On Tue, Feb 08, 2011 at 09:35:15AM -0800, Eric W. Biederman wrote:
> Vivek Goyal <vgoyal@redhat.com> writes:
> 
> > On Thu, Feb 03, 2011 at 05:08:01PM -0500, Seiji Aguchi wrote:
> >> Hi Eric,
> >> 
> >> Thank you for your prompt reply.
> >> 
> >> I would like to consider "Needs in enterprise area" and "Implementation of kmsg_dump()" separately.
> >> 
> >> (1) Needs in enterprise area
> >>   In case of kdump failure, we would like to store kernel buffer to NVRAM/flush memory
> >>   for detecting root cause of kernel crash.
> >> 
> >> (2) Implementation of kmsg_dump 
> >>   You suggest to review/test cording of kmsg_dump() more.
> >> 
> >> What do you think about (1)?
> >> Is it acceptable for you?
> >
> > Ok, I am just trying to think loud about this problem and see if something
> > fruitful comes out which paves the way forward.
> >
> > - So ideally we would like kdump_msg() to be called after crash_kexec() so
> >   that any unaudited (third party modules), unreliable calls do not 
> >   compromise the realiability of kdump operation.
> >
> >   But hitachi folks seems to be wanting to save atleast kernel buffers
> >   somwhere in the NVRAM etc because they think that kdump can be
> >   unreliable and we might not capture any information after the crash.

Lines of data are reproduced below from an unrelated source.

Calculated properties

* protonolysis reaction SiHCl3(g) + (CH3)2NNH2(g) → SiCl3NHN(CH3)2(g) + H2(g): ωB97X-D3(BJ) ΔS of reaction at 1 bar and 298 K -52.3 J/(mol K), zero-point energy difference (products minus reactants) -22.6 kJ mol⁻¹
* gas-phase ligand exchange Si(CH3)3(N(CH3)2) + Al(CH3)3 → Si(CH3)4 + Al(N(CH3)2)(CH3)2: ωB97X-D3(BJ) ΔS of reaction at 1 bar and 298 K -29.8 J/(mol K), zero-point energy difference (products minus reactants) 4.8 kJ mol⁻¹
* vapor-phase ligand-transfer reaction Ir(acac)(CO)2 + SiCl4 → IrCl(CO)2 + SiCl3OC(CH3)(CHC(CH3)(O)), acac: acetylacetonate: ωB97X-D3(BJ) ΔS of reaction at 1 bar and 298 K 39.4 J/(mol K), zero-point energy difference (products minus reactants) -1.5 kJ mol⁻¹
* gas-phase oxidative addition Ru(Me-amd)2(CO) + HCl → RuH(Me-amd)2Cl(CO), Me-amd: N,N'-dimethylacetamidinate: ωB97X-D3(BJ) (remark: a species has a lower, rearranged form) ΔS of reaction at 1 bar and 298 K -185.3 J/(mol K), zero-point energy difference (products minus reactants) 16.1 kJ mol⁻¹
* the gas-phase ligand exchange TaF5 + AlCl3 → TaClF4 + AlCl2F: ωB97X-D3(BJ) ΔS of reaction at 1 bar and 298 K 16.4 J/(mol K), zero-point energy difference (products minus reactants) 0.2 kJ mol⁻¹
* gas-phase reaction Si(CH3)3(OCH3) + Si(OH)2(OSiH3)2 → Si(CH3)3(OSi(OH)(OSiH3)2) + CH3OH, second reactant: a molecular model of a geminal silanol; surface modeled: silica: ωB97X-D3(BJ) ΔS of reaction at 1 bar and 298 K -17.5 J/(mol K), zero-point energy difference (products minus reactants) 0.6 kJ mol⁻¹
* gas-phase reaction MoOF4 + SiF(OSiH3)3 → Mo(OSi(OSiH3)3)F5, second reactant: a molecular model of a fluoride; surface modeled: silica: ωB97X-D3(BJ) ΔS of reaction at 1 bar and 298 K -168.4 J/(mol K), zero-point energy difference (products minus reactants) 3.8 kJ mol⁻¹
* metathesis reaction CuCl + Si2H6 → CuH + SiH3SiH2Cl in the gas phase: ωB97X-D3(BJ) ΔS of reaction at 1 bar and 298 K 6.5 J/(mol K), zero-point energy difference (products minus reactants) -5.6 kJ mol⁻¹
* reaction MoOCl4(g) + SiH3N(CH3)2(g) → MoO(N(CH3)2)Cl3(g) + SiH3Cl(g): ωB97X-D3(BJ) ΔS of reaction at 1 bar and 298 K -1.2 J/(mol K), zero-point energy difference (products minus reactants) -0.1 kJ mol⁻¹
* insertion reaction TaF5 + SiF2 → Ta(SiF3)F4 in the gas phase: ωB97X-D3(BJ) ΔS of reaction at 1 bar and 298 K -150.6 J/(mol K), zero-point energy difference (products minus reactants) 7.9 kJ mol⁻¹
* protonolysis reaction TaCl5(g) + N2H4(g) → Ta(NH2NH)Cl4(g) + HCl(g): ωB97X-D3(BJ) ΔS of reaction at 1 bar and 298 K -22.1 J/(mol K), zero-point energy difference (products minus reactants) -9.1 kJ mol⁻¹
* gas-phase reaction MoOCl4 + cyclo[CH2SiH2CH2SiH2] → MoO(CH2SiH2CH2SiH2Cl)Cl3, second reactant: a molecular model of a carbosilane ring of two Si; surface modeled: a low-k organosilicate: ωB97X-D3(BJ) ΔS of reaction at 1 bar and 298 K -156.2 J/(mol K), zero-point energy difference (products minus reactants) 8.8 kJ mol⁻¹
* the gas-phase reaction HfCl4 + SiH3NHSiH3 → Hf(N(SiH3)2)Cl3 + HCl, second reactant: a molecular model of an imide bridge; surface modeled: silicon nitride: ωB97X-D3(BJ) ΔS of reaction at 1 bar and 298 K -27.1 J/(mol K), zero-point energy difference (products minus reactants) -9.1 kJ mol⁻¹
* gas-phase reaction Hf(CH3)2Cp2 + C6H5OH → Hf(OC6H5)(CH3)2Cp + CpH, second reactant: a molecular model of a phenolic hydroxyl; surface modeled: an oxidised carbon mask, or a resist: ωB97X-D3(BJ) ΔS of reaction at 1 bar and 298 K 28.0 J/(mol K), zero-point energy difference (products minus reactants) -10.8 kJ mol⁻¹
* gas-phase abstraction pathway from RhCl3 + H to RhCl2 + HCl: ωB97X-D3(BJ) (remark: a ground state's spin is unsure) ΔS of reaction at 1 bar and 298 K 29.6 J/(mol K), zero-point energy difference (products minus reactants) 13.8 kJ mol⁻¹
* gas-phase reaction SiCl(CH3)3 + HOSiH2OSiH2OH → Si(CH3)3(OSiH2OSiH2OH) + HCl, second reactant: a molecular model of a pair of neighbouring silanols; surface modeled: silica: ωB97X-D3(BJ) ΔS of reaction at 1 bar and 298 K -33.1 J/(mol K), zero-point energy difference (products minus reactants) -8.4 kJ mol⁻¹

W3 on θ-TaN(0001) terminated by a full NH layer in place of the next N | PBEsol (remark: an idealized termination; the same calculation in r2SCAN+rVV10 missed its lab check; reactions weren't searched for, so a lower one may exist) | energy of the configuration with broken surface bonds relative to the lowest-energy intact one: -1.46 eV
Mo_6/ML-MoSe2 (ML = monolayer) | r2SCAN+rVV10 (remark: this method missed its lab check; reactions weren't searched for, so a lower one may exist) | energy of the configuration with broken surface bonds relative to the lowest-energy intact one: -2.60 eV
Cu_n (n = 5) on O-precovered Ru(0001) (¼ ML O in hcp hollows, 2×2 periodicity) | r2SCAN+rVV10 (remark: the slab's magnetism may be an artefact; this method missed its lab check; reactions weren't searched for, so a lower one may exist) | energy of the configuration with broken surface bonds relative to the lowest-energy intact one: -0.22 eV
6-atom Mo nucleus on low-cristobalite SiO2(101) covered with 4.9 NH2 per nm² | r2SCAN+rVV10 (remark: the surface is metastable, as it has a lower form; this method missed its lab check; reactions weren't searched for, so a lower one may exist) | energy of the configuration with broken surface bonds relative to the lowest-energy intact one: -0.51 eV
3-atom Mo nanocluster on β-Si3N4(10-10) whose surface holds 4.5 NH2 and 4.5 NH per nm² | r2SCAN+rVV10 (remark: this method missed its lab check; reactions weren't searched for, so a lower one may exist) | energy of the configuration with broken surface bonds relative to the lowest-energy intact one: -1.20 eV
Mo ad-cluster of 5 atoms on Cu(100) | r2SCAN+rVV10 (remark: this method missed its lab check; reactions weren't searched for, so a lower one may exist) | energy of the configuration with broken surface bonds relative to the lowest-energy intact one: -0.88 eV
a 6-atom Cu cluster on Si(100)-(2×1), with one Cl on each dimer atom | r2SCAN+rVV10 (remark: this method missed its lab check; reactions weren't searched for, so a lower one may exist) | energy of the configuration with broken surface bonds relative to the lowest-energy intact one: -2.93 eV
Ta_2/ML-WS2 (ML = monolayer) | r2SCAN+rVV10 (remark: this method missed its lab check; reactions weren't searched for, so a lower one may exist) | energy of the configuration with broken surface bonds relative to the lowest-energy intact one: -0.86 eV
a 3-atom Cu cluster on Ge(100)-(2×1), with one H on each dimer atom | r2SCAN+rVV10 (remark: this method missed its lab check; reactions weren't searched for, so a lower one may exist) | energy of the configuration with broken surface bonds relative to the lowest-energy intact one: -0.76 eV
a 4-atom Mo cluster on TiN(111), with a full layer of NH in the places of the next N | r2SCAN+rVV10 (remark: an idealized termination; this method missed its lab check; reactions weren't searched for, so a lower one may exist) | energy of the configuration with broken surface bonds relative to the lowest-energy intact one: -1.66 eV
a 3-atom Ru cluster on monolayer 1T-HfS2 | r2SCAN+rVV10 (remark: this method missed its lab check; reactions weren't searched for, so a lower one may exist) | energy of the configuration with broken surface bonds relative to the lowest-energy intact one: -1.41 eV
Fe_2/ML-MoS2 (ML = monolayer) | r2SCAN+rVV10 (remark: this method missed its lab check; reactions weren't searched for, so a lower one may exist) | energy of the configuration with broken surface bonds relative to the lowest-energy intact one: -1.33 eV
1T-SnS2-monolayer-supported Cu3 cluster | r2SCAN+rVV10 (remark: this method missed its lab check; reactions weren't searched for, so a lower one may exist) | energy of the configuration with broken surface bonds relative to the lowest-energy intact one: -2.16 eV
a 3-atom Re cluster on monolayer WSe2 | r2SCAN+rVV10 (remark: this method missed its lab check; reactions weren't searched for, so a lower one may exist) | energy of the configuration with broken surface bonds relative to the lowest-energy intact one: -3.11 eV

formula	space group	case	functional	remark	result
rhombohedral Y3Pd2	R-3	(10-11) face, slab: large	RPBE	-	adsorption energy of O by RPBE -3.32 eV; adsorption energy of CO by RPBE -2.53 eV; adsorption energy of O less that of CO by RPBE -0.79 eV
tetragonal GdCo4Sn6	I-42m	(001) face	RPBE	-	adsorption energy of O by RPBE -0.18 eV
orthorhombic Sc2ZrCo	Pnma	(010) face	RPBE	-	adsorption energy of O by RPBE -3.16 eV
rhombohedral Fe8Al	R-3	(10-11) face, slab: large	RPBE	-	adsorption energy of O by RPBE -0.804 eV
Pd2Te3	R-3m	(0001) surface	RPBE	-	adsorption energy of O by RPBE 1.959 eV; adsorption energy of OOH by RPBE 4.24 eV; adsorption energy of O less that of OOH by RPBE -2.28 eV
TiNbB2	Amm2	(001) surface	RPBE	-	adsorption energy of O by RPBE -1.736 eV
orthorhombic MgFeGaO4	Imma	(001) face	RPBE	-	adsorption energy of O by RPBE -0.88 eV
tetragonal dimanganese boride	-	(211) face	RPBE	-	adsorption energy of O by RPBE -1.16 eV; adsorption energy of N by RPBE -1.19 eV; adsorption energy of N less that of O by RPBE -0.038 eV
cubic Cu6InO8	Fm-3m	(111) face	RPBE	-	adsorption energy of O by RPBE 2.98 eV; adsorption energy of Cl by RPBE -0.06 eV; adsorption energy of O less that of Cl by RPBE 3.04 eV
rhombohedral Li3Cd3Sn	R-3m	(0001) face, slab: large	RPBE	relaxed again to a volume 8% larger than its try's	adsorption energy of O by RPBE -0.34 eV; adsorption energy of OH by RPBE -1.34 eV; adsorption energy of O less that of OH by RPBE 1.00 eV
Ba2Pd8As	Amm2	(010) surface	RPBE	-	adsorption energy of O by RPBE 0.30 eV; adsorption energy of C by RPBE 2.84 eV; adsorption energy of C less that of O by RPBE 2.541 eV
Ti2GeC MAX phase	P63/mmc	(10-10) surface	RPBE	-	adsorption energy of O by RPBE -0.791 eV
cubic manganese metal (Mn)	P4_132	(100) face	RPBE	relaxed again to a volume 13% smaller than its try's	adsorption energy of O by RPBE -1.44 eV; adsorption energy of C by RPBE 0.84 eV; adsorption energy of C less that of O by RPBE 2.28 eV
B1 scandium mononitride	-	(100) face	RPBE	-	adsorption energy of O by RPBE 1.195 eV
monoclinic Zr2CuSb3	P2_1/m	(001) face	RPBE	-	adsorption energy of O by RPBE -0.31 eV; adsorption energy of CO by RPBE -0.72 eV; adsorption energy of O less that of CO by RPBE 0.42 eV
hexagonal Nb4GaGeC2	P-6m2	(10-10) face	RPBE	-	adsorption energy of O by RPBE -1.199 eV
ScFe6Sn6	P6/mmm	(0001) surface	RPBE	-	adsorption energy of O by RPBE 0.26 eV; adsorption energy of CO by RPBE -0.82 eV; adsorption energy of O less that of CO by RPBE 1.08 eV
cubic Cu7Ge	Fm-3m	(111) face	RPBE	relaxed again to a volume 8% larger than its try's	adsorption energy of O by RPBE 0.98 eV
tetragonal Ta5Ge3	I4/mcm	-	RPBE	−2.42 eV on another face	adsorption energy of O by RPBE -3.017 eV
TiW3B4	Pmm2	(011) surface, slab: large	RPBE	-	adsorption energy of O by RPBE -2.378 eV
trigonal iridium ditelluride (IrTe2)	P-3m1	(0001) face	RPBE	-	adsorption energy of O by RPBE 2.00 eV
tetragonal Ta3Te2	I4/mmm	(001) face	RPBE	-	adsorption energy of O by RPBE 1.65 eV
orthorhombic dicobalt silicide (Co2Si)	Pnma	(210) face, slab: large	RPBE	-	adsorption energy of O by RPBE -0.355 eV
MgZr2Cu	P4mm	(001) surface	RPBE	-	adsorption energy of O by RPBE -1.77 eV
orthorhombic rhodium monogermanide (RhGe)	Pnma	(011) face	RPBE	-	adsorption energy of O by RPBE 1.35 eV; adsorption energy of N by RPBE 1.50 eV; adsorption energy of N less that of O by RPBE 0.154 eV
rhombohedral Fe2Co2Ga	R-3m	(01-15) face	RPBE	-	adsorption energy of O by RPBE -0.389 eV
rock-salt zirconium monocarbide	-	(100) face, slab: large	RPBE	-	adsorption energy of O by RPBE -0.063 eV
Co21Sn2B6	Fm-3m	(111) surface	RPBE	-	adsorption energy of O by RPBE -0.317 eV
spinel LiTi2O4	-	(100) face	RPBE	-	adsorption energy of O by RPBE -1.11 eV; adsorption energy of Cl by RPBE -1.70 eV; adsorption energy of O less that of Cl by RPBE 0.59 eV
monoclinic Nb2S3	P2_1/m	(10-1) face, slab: large	RPBE	-	adsorption energy of O by RPBE 0.21 eV; adsorption energy of OH by RPBE 0.05 eV; adsorption energy of O less that of OH by RPBE 0.16 eV
epsilon-Cu3Sn	Pmmn	(001) face	RPBE	relaxed again to a volume 9% larger than its try's	adsorption energy of O by RPBE 1.193 eV; adsorption energy of OOH by RPBE 3.70 eV; adsorption energy of O less that of OOH by RPBE -2.51 eV
Na3BiNi2O6	C2/m	(131) surface	RPBE	relaxed again to a volume 9% larger than its try's	adsorption energy of O by RPBE 2.601 eV; adsorption energy of OOH by RPBE 3.87 eV; adsorption energy of O less that of OOH by RPBE -1.27 eV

First-principles data

| Crystal | Space group | Case | Theory | Remark | Result |
|---|---|---|---|---|---|
| MgSc3C | Pm-3m | - | vdW-DF-cx | - | density of states within about 0.2 eV of the Fermi level 1.274 states/eV per atom |
| CrNi5 | F-43m | - | rMS-RPBEl | not the ground state | density of states within about 0.2 eV of the Fermi level 1.663 states/eV per atom; spin polarisation near the Fermi level -6.95 %; largest spin moment on one atom 3.255 μB |
| RhCu2In | P4/mmm | uniaxially strained by +2.4% along [001] | r2SCAN+D3(BJ)-ATM+SOC | - | density of states within about 0.2 eV of the Fermi level 0.217 states/eV per atom; mean Fermi velocity 7.238 10⁵ m/s; energy relative to the unstrained cell 3.472 meV/atom; uniaxial stress, positive in tension 3.334 GPa |
| Ni2CuIn | I-4m2 | - | LDA (VWN) | - | density of states within about 0.2 eV of the Fermi level 0.577 states/eV per atom; mean Fermi velocity 4.955 10⁵ m/s |
| VRh2Pt | Ama2 | - | DFT-HSE06 | - | density of states within about 0.2 eV of the Fermi level 0.537 states/eV per atom |
| RuCo3Ni2 | P3m1 | - | DFT-PBEsol | - | density of states within about 0.2 eV of the Fermi level 1.140 states/eV per atom; spin polarisation near the Fermi level -49.61 %; shear modulus (Hill average) 115.9 GPa; Young's modulus (Hill average) 301.0 GPa; elastic constant C11 421.5 GPa; elastic constant C12 187.2 GPa |
| MgZrGa2 | P4/mmm | - | DFT-PBEsol | - | density of states within about 0.2 eV of the Fermi level 0.300 states/eV per atom; mean Fermi velocity 7.288 10⁵ m/s; shear modulus (Hill average) 64.28 GPa; Young's modulus (Hill average) 157.0 GPa; elastic constant C11 166.7 GPa; elastic constant C12 42.08 GPa |
| V2CuAl | P4/mmm | - | revTPSS | - | density of states within about 0.2 eV of the Fermi level 0.880 states/eV per atom; mean Fermi velocity 3.104 10⁵ m/s |
| Y2Fe2Ga | Immm | at the lattice parameters of Y2Ru2Ga | DFT-r2SCAN | - | density of states within about 0.2 eV of the Fermi level 0.740 states/eV per atom; spin polarisation near the Fermi level -38.67 %; largest spin moment on one atom 2.609 μB |
| PtCoO2 delafossite | - | +2.25% shear deformation between [0001] and [11-20] | DFT (LDA) | - | density of states within about 0.2 eV of the Fermi level 0.206 states/eV per atom; mean Fermi velocity 5.711 10⁵ m/s; energy relative to the unstrained cell 1.379 meV/atom; shear stress 1.990 GPa; Drude plasma energy (mean over directions) 4.645 eV; resistivity times mean free path, ρλ (mean over directions) 20.07 10⁻¹⁶ Ω m² |
| Pb3Ge5 | Amm2 | +2.25% biaxial strain in the (010) plane, other dimensions held | HSEsol+SOC | - | density of states within about 0.2 eV of the Fermi level 0.097 states/eV per atom; energy relative to the unstrained cell 10.35 meV/atom; mean in-plane stress, positive in tension 2.459 GPa |
| rock salt GaTe | - | uniaxially strained by -2% along [111] | HISS+SOC | - | density of states within about 0.2 eV of the Fermi level 0.378 states/eV per atom; mean Fermi velocity 11.70 10⁵ m/s; energy relative to the unstrained cell -0.742 meV/atom; uniaxial stress, positive in tension 0.094 GPa |
| full-Heusler HfRu2Sn | - | - | DFT-r2SCAN | - | density of states within about 0.2 eV of the Fermi level 0.098 states/eV per atom; shear modulus (Hill average) 122.8 GPa; Young's modulus (Hill average) 310.5 GPa; elastic constant C11 385.2 GPa; elastic constant C12 137.1 GPa; elastic constant C44 121.9 GPa |
| NbNi6Ge | P-6m2 | - | DFT-HSE06 | - | density of states within about 0.2 eV of the Fermi level 0.261 states/eV per atom |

So
> >   they kind of want two mechanisms in place. One is light weight which
> >   tries to save kernel buffers in NVRAM and then one heavy weight one
> >   which tries to save the entire/filtered kernel core.
> >
> >   Personally I am not too excited about the idea but I guess I can live
> >   with it. We can try to audit atleast in kernel module and for external
> >   modules we don't have much control and live with the fact that if
> >   modules screw up, we don't capture the dump.
> >
> >  Those who don't want this behavior can do three things.
> >
> > 	- Disable kdump_msg() at compile time.
> > 	- Do not load any module which registers for kdump_msg()
> > 	- Implement a /proc tunable which allows controlling this
> > 	  behavior.
> >
> > - Ok, having said why do we want it, comes the question of how to  
> >   do it so that it works reasonably well.
> >
> >   - There seems to be on common requirement of kmsg_dump() and kdump()
> >     and that is stop other cpus reliably (use nmi if possible). Can
> >     we try to share this code between kmsg_dump and crash_kexec(). So
> >     something like as follows.
> >
> > 	- panic happens
> > 	- Do all the activities related to printing panic string and
> > 	  stack dump.
> > 	- Stop other cpus.
> > 		- This can be probably be done with the equivalent of
> > 		  machine_crash_shutdown() function. In fact this function
> > 		  can probably be broken down in two parts. First part
> > 	  	  does shutdown_prepare() where all other cpus are shot
> > 		  down and second part can do the actual disabling of
> > 		  LAPIC/IOAPIC and saving cpu registers etc.
> >
> > 		if (mutex_trylock(some_shutdown_mutex)) {
> > 			/* setp regs, fix vmcoreinfo etc */
> > 			crash_kexec_prepare();
> > 			machine_shutdown_prepare();
> > 			kdump_msg();	
> > 			crash_kexec_execute()
> > 			/* Also call panic_notifier_list here ? */
> > 		}
> >
> > crash_kexec_prepare () {
> > 		crash_setup_regs(&fixed_regs, regs);
> > 		crash_save_vmcoreinfo();
> > }
> >
> > crash_kexec_execute() {
> > 			/* Shutdown lapic/ioapic, save this cpu register etc */
> > 			machine_shutdown();
> > 			machine_kexec()
> > }
> >
> > So basically we break down machine_shutdown() function in two parts
> > and start sharing common part between kdump_msg(), crash_kexec and
> > possibly panic_notifiers. 
> >
> > If kdump is not configured, then after executing kdump_msg() and panic
> > notifiers, we should either be sitting in tight loop with interrupt
> > enabled for somebody to press Ctrl-boot or reboot system upon lapse
> > of panic_timeout().
> >
> > Eric, does it make sense to you?
> 
> kexec on panic doesn't strictly require that we stop other cpus.

Yes but it is desirable.

- We don't want cpus to be scribbling on old memory and possibly on
  new kernel's memory also in case of corrupted pointer and crash
  the freshly booted kernel (New kerenl's memory is mapped in old
  kernel)

- We don't want other cpus to complete panic() and jump to BIOS or
  lead to some kind of triple fault and reset the system etc.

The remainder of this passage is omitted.